WORDS, INDEPENDENT of any writer, have a weight and a power of their own. Blood. Water. Heart. Stone. Just their sound can conjure vague and awful significance. Cormac McCarthy, at his best, reminds me of this power.
But, at times, McCarthy over-writes. There are too many words. They begin to clash and destroy each other and McCarthy's power to give them their head dies with them. Ted Hughes--when he's wallowing in blood and death and the world of things rather than of men, an animal akin to McCarthy---describes how this is what happens in bad poetry. And, at his worst, that's just what McCarthy sounds like: bad poetry.
No Country for Old Men, McCarthy's new book, is unlike any of his others. It even looks different: the sections and chapters are shorter, the text much more spaced out on the page. The long sentences, with their rolling rhythms, are gone. So is the voice of the ponderous, pompous, prairie philosopher that made the last two volumes of The Border Trilogy so annoying.
These changes make the book McCarthy's most readable, and that's almost certainly the point. The publishers may have had a word. McCarthy, always silent in the past, has even given a few interviews to coincide with the release. All this may help sales. But it's damaged McCarthy's legend amongst his early followers, the acolytes; the legend of the lone desert prophet, withdrawn from the strut and trade of charms on the literary stages, which McCarthy's been cultivating, all these years, from down on his Mexican ranch.
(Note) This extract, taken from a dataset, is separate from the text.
First-principles data

crystal	space group	system	method	remark	result
alpha-NaFeO2-type HfSrN2	-	-	HSEsol	-	computed minimum vertical band gap 1.741 eV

The new book, about good people and bad people in the world of border drug smuggling, is never bad poetry. But nor is it ever great writing, as some of McCarthy's other books are. It doesn't take enough risks to be great writing. Blood Meridian took risks, and gory grandeur--a savage beauty, sort of Aztec--was the result. Some of the other books are also superb. Child of God has a dark simplicity that almost makes it McCarthy's best. The Orchard Keeper has a chill that cuts to the bone.
American writing at its most powerful--in Twain, in Melville, in the readable portions of Faulkner or Mailer--has been the verbal music of England made stronger and harsher. McCarthy continues this tradition. The old dream of many American writers and intellectuals was that a complete "American" language, pure, less affected than the old tongue of England, would grow up in the new continent. Generally, this has not happened. American public language is verbose, abstract and Germanic. It is bound and fuddled by interminable prefixes, suffixes, and ugly, cliched, de-humanising neologisms (like "de-humanising" really). McCarthy at his peak, like Emily Dickinson's "true poet", rinses all this clean.